The hard fork has reduced L2 costs nearly tenfold. For example, on average, the costs on Base (Coinbase network) decreased from $1.10 to $0.14 and from $0.70 to $0.08 on Arbitrum.

Image source: dune.com

For Ethereum, which L2 networks use as a security guarantor, lowering fees is a great reason to increase scalability. Projects that can't use blockchain directly due to high user costs will host services on L2. That said, Ethereum still provides the final layer of security at the end of the day with its army of millions of active validators.

Image source: validatorqueue.com

This year alone, funds staked in L2 have increased by 76% to $36.7 billion. Arbitrum ranks first among them, with a market share of 41%.

Image source: l2beat.com

The bad news for Ethereum, however, is a letter from two US senators to SEC Chairman Gary Gensler, calling for the agency to refuse to authorise any further crypto ETFs and to probe managers, brokers and advisors who call these products "exchange-traded funds".

Note: Strictly speaking, the SEC has approved ETPs (exchange-traded products), which could include ETFs (exchange-traded funds). There are differences in the tax treatment and a number of other areas, most of which are set by the SEC when approving each ETP or ETF. In the letter, the senators demand that the regulator penalise financial advisers if they say "ETF" instead of "ETP", which, they allege, misleads investors. The vast majority of the press and crypto community, however, use "ETF" since it's a more familiar name.

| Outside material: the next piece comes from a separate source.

1.29735, 0.203859], [1.58565, 4.46865, -0.203859], [4.46865, 4.18035, 0.203859], [0.288287, 0.0, 2.0385], [2.594713, 2.883, 2.0385], [1.29735, 1.58565, 4.280859], [4.18035, 1.29735, 3.873141], [1.58565, 4.46865, 4.280859], [4.46865, 4.18035, 3.873141], [-0.288287, 0.0, 6.1155], [3.171287, 2.883, 6.1155], [0.0, 0.0, 0.0], [2.883, 2.883, 0.0], [0.0, 0.0, 4.077], [2.883, 2.883, 4.077], [2.883, 0.0, 2.0385], [0.0, 2.883, 2.0385], [2.883, 0.0, 6.1155], [0.0, 2.883, 6.1155]]}, "structure_after_relaxing_A": {"symbols": ["O", "O", "O", "O", "O", "O", "O", "O", "O", "O", "O", "O", "Hf", "Hf", "Hf", "Sn", "Sr", "Sr", "Sr", "Sr"], "cell": [[5.766, 0.0, 0.0], [-0.0, 5.766, 0.0], [0.002229, 0.005321, 8.147801]], "positions": [[1.241624, 1.650097, 7.864588], [4.122192, 1.239222, 0.281282], [1.646037, 4.532098, 7.866519], [4.526605, 4.121223, 0.283213], [0.385192, 0.081676, 2.038939], [2.494277, 2.960929, 2.044927], [1.286194, 1.609803, 4.367613], [4.158278, 1.286145, 3.786147], [1.609951, 4.485176, 4.361654], [4.482035, 4.161518, 3.780188], [5.383038, -0.076355, 6.108862], [3.273953, 2.810391, 6.102874], [-0.0, -0.0, 0.0], [2.883, 2.883, 0.0], [0.001115, 0.00266, 4.0739], [2.884115, 2.88566, 4.0739], [2.908001, -0.142176, 2.048768], [-0.032127, 2.745153, 2.045529], [2.860229, 0.147496, 6.099033], [0.034357, 3.026168, 6.102271]]}}, {"material": "SrZr₀.₇₅Sn₀.₂₅O₃", "is_an_ordered_model_of_an_alloy": true, "strains_along_the_cell_vectors_in_the_plane_percent": [-0.41, -0.41], "principal_strains_in_the_plane_percent": [-0.41, -0.41], "strain_along_the_growth_percent": 0.26, "mean_bonds_A": {"Zr–O": 2.092, "Sn–O": 2.067}, "mean_B_O_B_angles_degrees": {"in the plane": 156.7, "across the plane": 157.5}, "electronic_permittivity_r2scan": 4.13, "share_of_exact_exchange": 0.242, "orbitals_of_the_edges_r2scan": {"valence": {"O 2p": 0.99}, "conduction": {"O 2p": 0.023, "Zr 4d": 0.973}}, "gap_eV": {"r²SCAN": 4.551, "HSE06": 5.601, "dielectric-dependent hybrid": 6.288, "that hybrid with spin–orbit coupling": 6.285}, "structure_before_relaxing_A": {"symbols": ["O", "O", "O", "O", "O", "O", "O", "O", "O", "O", "O", "O", "Zr", "Zr", "Zr", "Sn", "Sr", "Sr", "Sr", "Sr"], "cell": [[5.766, 0.0, 0.0], [0.0, 5.766, 0.0], [0.0, 0.0, 8.208432]], "positions": [[1.29735, 1.58565, -0.205218], [4.18035, 1.29735, 0.205218], [1.58565, 4.46865, -0.205218], [4.46865, 4.18035, 0.205218], [0.28829, 0.0, 2.052108], [2.59471, 2.883, 2.052108], [1.29735, 1.58565, 4.309434], [4.18035, 1.29735, 3.898998], [1.58565, 4.46865, 4.309434], [4.46865, 4.18035, 3.898998], [-0.28829, 0.0, 6.156324], [3.17129, 2.883, 6.156324], [0.0, 0.0, 0.0], [2.883, 2.883, 0.0], [0.0, 0.0, 4.104216], [2.883, 2.883, 4.104216], [2.883, 0.0, 2.052108], [0.0, 2.883, 2.052108], [2.883, 0.0, 6.156324], [0.0, 2.883, 6.156324]]}, "structure_after_relaxing_A": {"symbols": ["O", "O", "O", "O", "O", "O", "O", "O", "O", "O", "O", "O", "Zr", "Zr", "Zr", "Sn", "Sr", "Sr", "Sr", "Sr"], "cell": [[5.766, 0.0, 0.0], [-0.0, 5.766, 0.0], [0.003376, 0.004719, 8.209542]], "positions": [[1.205145, 1.687284, 7.91234], [4.084526, 1.201849, 0.293384], [1.68485, 4.56887, 7.916158], [4.564231, 4.083435, 0.297202], [0.39956, 0.095415, 2.055593], [2.486462, 2.969784, 2.068237], [1.27759, 1.629731, 4.409494], [4.137578, 1.275802, 3.808164], [1.631798, 4.494917, 4.401378], [4.491786, 4.140988, 3.800048], [5.369817, -0.090696, 6.153949], [3.282914, 2.800936, 6.141305], [-0.0, 0.0, -0.0], [2.883, 2.883, -0.0], [0.001688, 0.00236, 4.104771], [2.884688, 2.88536, 4.104771], [2.909603, -0.158939, 2.071415], [-0.032086, 2.729334, 2.067644], [2.859773, 0.163658, 6.138127], [0.035462, 3.041385, 6.141898]]}}], "superlattice": {"thicknesses_A": {"SrHf₀.₇₅Sn₀.₂₅O₃": 22.4, "SrZr₀.₇₅Sn₀.₂₅O₃": 26.7}, "atoms_held": [1, 3, 6, 8, 11, 14, 17, 20, 23, 26, 29, 31, 34, 36, 39, 42, 45, 48, 51, 53, 56, 59, 63, 66, 70, 73, 76, 79, 82, 85, 89, 92, 95, 98, 102, 105, 108, 111, 115, 118], "structure_before_relaxing_A": {"symbols": ["O", "O", "O", "O", "O", "O", "O", "O", "O", "O", "O", "O", "O", "O", "O", "O", "O", "O", "O", "O", "O", "O", "O", "O", "O", "O", "O", "O", "O", "O", "O", "O", "O", "Hf", "Hf", "Hf", "Hf", "Hf", "Hf", "Hf", "Hf", "Sn", "Sn", "Sn", "Sr", "Sr", "Sr", "Sr", "Sr", "Sr", "Sr", "Sr", "Sr", "Sr", "Sr", "O", "O", "O", "O", "O", "O", "O", "O", "O", "O", "O", "O", "O", "O", "O", "O", "O", "O", "O", "O", "O", "O", "O", "O", "O", "O", "O", "O", "O", "O", "O", "O", "O", "O", "O", "O", "O", "O", "O", "Zr", "Zr", "Zr", "Zr", "Zr", "Zr", "Zr", "Zr", "Zr", "Zr", "Sn", "Sn", "Sn", "Sr", "Sr", "Sr", "Sr", "Sr", "Sr", "Sr", "Sr", "Sr", "Sr", "Sr", "Sr", "Sr"], "cell": [[5.766, 0.0, 0.0], [-0.0, 5.766, 0.0], [0.017102, 0.02997, 49.087464]], "positions": [[1.256497, 1.674746, 48.804251], [1.241624, 1.650097, 7.864588], [1.243853, 1.655418, 16.012389], [4.124421, 1.244543, 8.429083], [4.12665, 1.249864, 16.576884], [1.66091, 4.556747, 48.806182], [1.646037, 4.532098, 7.866519], [1.648266, 4.537419, 16.01432], [4.528834, 4.126544, 8.431014], [4.531063, 4.131865, 16.578815], [0.385192, 0.081676, 2.038939], [0.387421, 0.086997, 10.18674], [0.38965, 0.092318, 18.334541], [2.494277, 2.960929, 2.044927], [2.496506, 2.96625, 10.192728], [2.498735, 2.971571, 18.340529], [1.286194, 1.609803, 4.367613], [1.288423, 1.615124, 12.515414], [1.290652, 1.620445, 20.663215], [4.158278, 1.286145, 3.786147], [4.160507, 1.291466, 11.933948], [4.162736, 1.296787, 20.081749], [1.609951, 4.485176, 4.361654], [1.61218, 4.490497, 12.509455], [1.614409, 4.495818, 20.657256], [4.482035, 4.161518, 3.780188], [4.484264, 4.166839, 11.927989], [4.486493, 4.17216, 20.07579], [5.383038, 5.689645, 6.108862], [5.385267, 5.694966, 14.256663], [3.273953, 2.810391, 6.102874], [3.276182, 2.815712, 14.250675], [3.278411, 2.821033, 22.398476], [-0.0, 0.0, 0.0], [5.768229, 0.005321, 8.147801], [5.770458, 0.010642, 16.295602], [2.885229, 2.888321, 8.147801], [2.887458, 2.893642, 16.295602], [5.767115, 0.00266, 4.0739], [5.769344, 0.007981, 12.221701], [5.771573, 0.013302, 20.369502], [2.884115, 2.88566, 4.0739], [2.886344, 2.890981, 12.221701], [2.888573, 2.896302, 20.369502], [2.908001, 5.623824, 2.048768], [2.91023, 5.629145, 10.196569], [2.912459, 5.634466, 18.34437], [5.733873, 2.745153, 2.045529], [5.736102, 2.750474, 10.19333], [5.738331, 2.755795, 18.341131], [2.860229, 0.147496, 6.099033], [2.862458, 0.152817, 14.246834], [0.034357, 3.026168, 6.102271], [0.036586, 3.031489, 14.250072], [0.038815, 3.03681, 22.397873], [1.208743, 1.698377, 24.161636], [1.212119, 1.703096, 32.371178], [1.215495, 1.707815, 40.58072], [4.0915, 1.217661, 24.752222], [4.094876, 1.22238, 32.961764], [4.098252, 1.227099, 41.171306], [4.084526, 1.201849, 0.293384], [1.688448, 4.579963, 24.165454], [1.691824, 4.584682, 32.374996], [1.6952, 4.589401, 40.584538], [4.571205, 4.099247, 24.75604], [4.574581, 4.103966, 32.965582], [4.577957, 4.108685, 41.175124], [4.564231, 4.083435, 0.297202], [0.406534, 0.111227, 26.514431], [0.40991, 0.115946, 34.723973], [0.413286, 0.120665, 42.933515], [2.493436, 2.985596, 26.527075], [2.496812, 2.990315, 34.736617], [2.500188, 2.995034, 42.946159], [1.284564, 1.645543, 28.868332], [1.28794, 1.650262, 37.077874], [1.291316, 1.654981, 45.287416], [4.144552, 1.291614, 28.267002], [4.147928, 1.296333, 36.476544], [4.151304, 1.301052, 44.686086], [1.638772, 4.510729, 28.860216], [1.642148, 4.515448, 37.069758], [1.645524, 4.520167, 45.2793], [4.49876, 4.1568, 28.258886], [4.502136, 4.161519, 36.468428], [4.505512, 4.166238, 44.67797], [5.373415, 5.686397, 22.403245], [5.376791, 5.691116, 30.612787], [5.380167, 5.695835, 38.822329], [5.383543, 5.700554, 47.031871], [3.289888, 2.816748, 30.600143], [3.293264, 2.821467, 38.809685], [3.29664, 2.826186, 47.019227], [5.772974, 0.015812, 24.458838], [5.77635, 0.020531, 32.66838], [5.779726, 0.02525, 40.877922], [2.889974, 2.898812, 24.458838], [2.89335, 2.903531, 32.66838], [2.896726, 2.90825, 40.877922], [2.883, 2.883, -0.0], [5.774662, 0.018172, 28.563609], [5.778038, 0.022891, 36.773151], [5.781414, 0.02761, 44.982693], [2.891662, 2.901172, 28.563609], [2.895038, 2.905891, 36.773151], [2.898414, 2.91061, 44.982693], [2.916577, 5.622873, 26.530253], [2.919953, 5.627592, 34.739795], [2.923329, 5.632311, 42.949337], [5.740888, 2.745146, 26.526482], [5.744264, 2.749865, 34.736024], [5.74764, 2.754584, 42.945566], [2.863371, 0.174751, 22.387423], [2.866747, 0.17947, 30.596965], [2.870123, 0.184189, 38.806507], [2.873499, 0.188908, 47.016049], [0.042436, 3.057197, 30.600736], [0.045812, 3.061916, 38.810278], [0.049188, 3.066635, 47.01982]]}, "structure_after_relaxing_A": {"symbols": ["O", "O", "O", "O", "O", "O", "O", "O", "O", "O", "O", "O", "O", "O", "O", "O", "O", "O", "O", "O", "O", "O", "O", "O", "O", "O", "O", "O", "O", "O", "O", "O", "O", "Hf", "Hf", "Hf", "Hf", "Hf", "Hf", "Hf", "Hf", "Sn", "Sn", "Sn", "Sr", "Sr", "Sr", "Sr", "Sr", "Sr", "Sr", "Sr", "Sr", "Sr", "Sr", "O", "O", "O", "O", "O", "O", "O", "O", "O", "O", "O", "O", "O", "O", "O", "O", "O", "O", "O", "O", "O", "O", "O", "O", "O", "O", "O", "O", "O", "O", "O", "O", "O", "O", "O", "O", "O", "O", "O", "Zr", "Zr", "Zr", "Zr", "Zr", "Zr", "Zr", "Zr", "Zr", "Zr", "Sn", "Sn", "Sn", "Sr", "Sr", "Sr", "Sr", "Sr", "Sr", "Sr", "Sr", "Sr", "Sr", "Sr", "Sr", "Sr"], "cell": [[5.766, 0.0, 0.0], [0.0, 5.766, 0.0], [0.017102, 0.02997, 49.087464]], "positions": [[1.230669, 1.689131, 48.787443], [1.241624, 1.650097, 7.864588], [1.244127, 1.655206, 16.01092], [4.124421, 1.244543, 8.429083], [4.127105, 1.25059, 16.576399], [1.674944, 4.581644, 48.788756], [1.646037, 4.532098, 7.866519], [1.647835, 4.536929, 16.012557], [4.528834, 4.126544, 8.431014], [4.530426, 4.132593, 16.578249], [0.386542, 0.084211, 2.03463], [0.387421, 0.086997, 10.18674], [0.391671, 0.09283, 18.332578], [2.492716, 2.96413, 2.049358], [2.496506, 2.96625, 10.192728], [2.496944, 2.972191, 18.339568], [1.286038, 1.608665, 4.369228], [1.288423, 1.615124, 12.515414], [1.289253, 1.622535, 20.663395], [4.158033, 1.284648, 3.785508], [4.160507, 1.291466, 11.933948], [4.163371, 1.298347, 20.077102], [1.610335, 4.485618, 4.363932], [1.61218, 4.490497, 12.509455], [1.615035, 4.498, 20.657442], [4.483671, 4.159926, 3.780119], [4.484264, 4.166839, 11.927989], [4.486238, 4.1741, 20.069685], [5.382794, 5.688904, 6.108407], [5.385267, 5.694966, 14.256663], [3.274987, 2.809427, 6.103181], [3.276182, 2.815712, 14.250675], [3.281406, 2.815209, 22.397084], [-0.000768, 0.002805, -0.007553], [5.768229, 0.005321, 8.147801], [5.770713, 0.010748, 16.294728], [2.885229, 2.888321, 8.147801], [2.887169, 2.893745, 16.295188], [5.767556, 0.001801, 4.07306], [5.769344, 0.007981, 12.221701], [5.771522, 0.015243, 20.366828], [2.88416, 2.885094, 4.075657], [2.886344, 2.890981, 12.221701], [2.889121, 2.897989, 20.368291], [2.907799, 5.620091, 2.052103], [2.91023, 5.629145, 10.196569], [2.913212, 5.634381, 18.342378], [5.734463, 2.740718, 2.048427], [5.736102, 2.750474, 10.19333], [5.737926, 2.756011, 18.338631], [2.860358, 0.147369, 6.099529], [2.862458, 0.152817, 14.246834], [0.034745, 3.026269, 6.102492], [0.036586, 3.031489, 14.250072], [0.037516, 3.047938, 22.391531], [1.204974, 1.701153, 24.168186], [1.212119, 1.703096, 32.371178], [1.214942, 1.707704, 40.580896], [4.088072, 1.214563, 24.751066], [4.094876, 1.22238, 32.961764], [4.097462, 1.226407, 41.170925], [4.107456, 1.214303, 0.275753], [1.689933, 4.581689, 24.17142], [1.691824, 4.584682, 32.374996], [1.695407, 4.589558, 40.584541], [4.572067, 4.097547, 24.754863], [4.574581, 4.103966, 32.965582], [4.578333, 4.10776, 41.174805], [4.553198, 4.104843, 0.27767], [0.405108, 0.111084, 26.514874], [0.40991, 0.115946, 34.723973], [0.411823, 0.120042, 42.935014], [2.494052, 2.985064, 26.529944], [2.496812, 2.990315, 34.736617], [2.4998, 2.994587, 42.944825], [1.284358, 1.645684, 28.869191], [1.28794, 1.650262, 37.077874], [1.28999, 1.65496, 45.286216], [4.144273, 1.291544, 28.268241], [4.147928, 1.296333, 36.476544], [4.149401, 1.299393, 44.68721], [1.638951, 4.510901, 28.861188], [1.642148, 4.515448, 37.069758], [1.644678, 4.51953, 45.27827], [4.498888, 4.156552, 28.260135], [4.502136, 4.161519, 36.468428], [4.505017, 4.165713, 44.680429], [5.380766, 5.691367, 22.401422], [5.37627, 5.690982, 30.613124], [5.380167, 5.695835, 38.822329], [5.388932, 5.70552, 47.037906], [3.290333, 2.816754, 30.600957], [3.293264, 2.821467, 38.809685], [3.294031, 2.828578, 47.013579], [5.772979, 0.015313, 24.458797], [5.77635, 0.020531, 32.66838], [5.779639, 0.02485, 40.878987], [2.888124, 2.89756, 24.464199], [2.89335, 2.903531, 32.66838], [2.896635, 2.907919, 40.877192], [2.884812, 2.886098, -0.014283], [5.774335, 0.018212, 28.564274], [5.778038, 0.022891, 36.773151], [5.780371, 0.026986, 44.98603], [2.891925, 2.901193, 28.565545], [2.895038, 2.905891, 36.773151], [2.896809, 2.909759, 44.979656], [2.915518, 5.622717, 26.531125], [2.919953, 5.627592, 34.739795], [2.922271, 5.632226, 42.949495], [5.740885, 2.744888, 26.526895], [5.744264, 2.749865, 34.736024], [5.746816, 2.753974, 42.946336], [2.865571, 0.168077, 22.389214], [2.866769, 0.179599, 30.597573], [2.870123, 0.184189, 38.806507], [2.87286, 0.184781, 47.018547], [0.042643, 3.057506, 30.601398], [0.045812, 3.061916, 38.810278], [0.049799, 3.063873, 47.024378]]}}, "run_times": ["r²SCAN relaxation of a strained layer in the DFT code, 4 runs (20 atoms): 73 to 140 s each on 16 vCPUs (Intel Xeon).", "r²SCAN bands and permittivity of a strained layer in the DFT code, 2 runs (20 atoms): 164 to 249 s each on 16 vCPUs (Intel Xeon).", "r²SCAN, HSE06, dielectric-dependent hybrid and spin–orbit levels of a strained layer in the DFT code, 2 runs (20 atoms): 283 to 358 s each on 16 vCPUs (Intel Xeon).", "r²SCAN relaxation of the superlattice (120 atoms): 254 s on 16 vCPUs (Intel Xeon)."]}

Image source: StormGain Cryptocurrency Exchange

The letter could serve as a basis for Gensler to refuse to authorise spot Ethereum ETFs, which has a deadline coming up in May. Bloomberg's Eric Balchunas, for example, has already revised the likelihood of these ETPs being approved from 70% to 35%. If the pessimism is justified, it would be a blow to Ethereum's investment appeal.